According to the extract on model and signal descriptors below, which factory method is implemented as the last step?

__EXTRACT__.
- - -

The block above contains a definition of signal (its descriptor). For more details about the descriptor contents, see the signal page.

Then we have to define and export `do_get_model_descriptors`

and `do_get_signal_descriptors`

functions:

const std::array<scgms::TModel_Descriptor, 1> model_descriptors = { { example_discrete_model::desc } };
const std::array<scgms::TSignal_Descriptor, 1> signal_descriptors = { { example_discrete_model::saw_signal_desc } };
HRESULT IfaceCalling do_get_model_descriptors(scgms::TModel_Descriptor **begin, scgms::TModel_Descriptor **end) {
return do_get_descriptors(model_descriptors, begin, end);
}
HRESULT IfaceCalling do_get_signal_descriptors(scgms::TSignal_Descriptor **begin, scgms::TSignal_Descriptor **end) {
return do_get_descriptors(signal_descriptors, begin, end);
}

The last step is to implement the factory method `do_create_discrete_model`

:

HRESULT IfaceCalling do_create_discrete_model(const GUID *model_id, scgms::IModel_Parameter_Vector *parameters, scgms::IFilter *output, scgms::IDiscrete_Model **model) {
if (*model_id == example_discrete_model::model_id) {
return Manufacture_Object<CExample_Discrete_Model>(model, parameters, output);
}
return E_NOTIMPL;
}

- - -

__DATA FOR REVIEW__.
DFT results

A neutral Vac_Au center in NbAuAl (space group I4mm, no. 107) (supercell of 27 atoms) was studied in DFT (LDA), where its near-Fermi-level density of states (DOS, window half-width ≈ 0.4 eV) equals 0.494 states/eV per atom.

Within HLE17, Al3B3P4As2 (space group Cm) is found to have a calculated largest energy gap near the Fermi level of 1.289 eV and a calculated energy gap between occupied and unoccupied states of 1.289 eV.

The (001) surface of RhNbO4 (space group P2/c) (10.2 Å film) was studied in vdW-DF-cx, where its ionization potential (IP) equals 5.74 eV.

Within DFT (r2SCAN), InGaAl₂BSb₅ (space group Cm, no. 8) is found to have an Al–neighbour distance averaged over the 4 closest atoms of 2.667 Å and a B–neighbour distance averaged over the 4 closest atoms of 2.392 Å.

Within DFT (r2SCAN), the (11-20) surface of In3Te (space group R-3m) (8.2 Å film) is found to have a mean nearest-neighbor separation of 3.014 Å, a slab thickness d between the centres of the outermost atoms of 6.828 Å and a minimum atomic pair distance r_min of 2.951 Å.

Fe₃Ni₄ (space group Immm, no. 71) was studied in DFT-PBEsol, where its V/N equals 10.7 A^3/atom.

Within DFT-PBEsol, an In_Ga center in AgCuGa (space group P-6m2, no. 187) (substitution level 1/12) is found to have an energy of substitution of 0.40 eV.

Within r2SCAN+SOC, the (100) surface of Zr2AgAl2 (space group P4/mbm) (9.9 Å film) is found to have a near-Fermi-level density of states (DOS, window half-width ≈ 0.2 eV) of 0.647 states/eV per atom.

Within hybrid DFT (HSE06), a (010) film of PbO2 (about 15 Å thick) is found to have an ionization potential (IP) of 8.53 eV.

Within hybrid DFT (HSE06), Ge substituting for B (site 1 of 6) in B8N3P4As (space group Pmm2) (1 in 32) is found to have an a of 3.020 Å, a cell length b of 6.096 Å, a unit-cell parameter c of 8.428 Å, a doped-site bond distance d_avg, averaged over the 2 nearest neighbours of 2.006 Å and a volume change per atom of 2.079 %.

A Sb_Nb center in 2H-NbS₂ (substitution level 1/8) was studied in GFN1-xTB (tight binding) (remark: doubtful: it relaxed to a cell whose proportions differ from the given one's by over 8%), where its near-Fermi-level density of states (DOS, window half-width ≈ 0.4 eV) equals 0.880 states/eV per atom.

A (110) film of Mg2Sc2MnS6 (about 10 Å thick (on the ordered crystal's own axes), with Te for the outermost S) was studied in mBEEF, where its largest local magnetic moment (spin contribution) equals 4.393 μB.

- - -

__REPLY__. `do_create_discrete_model`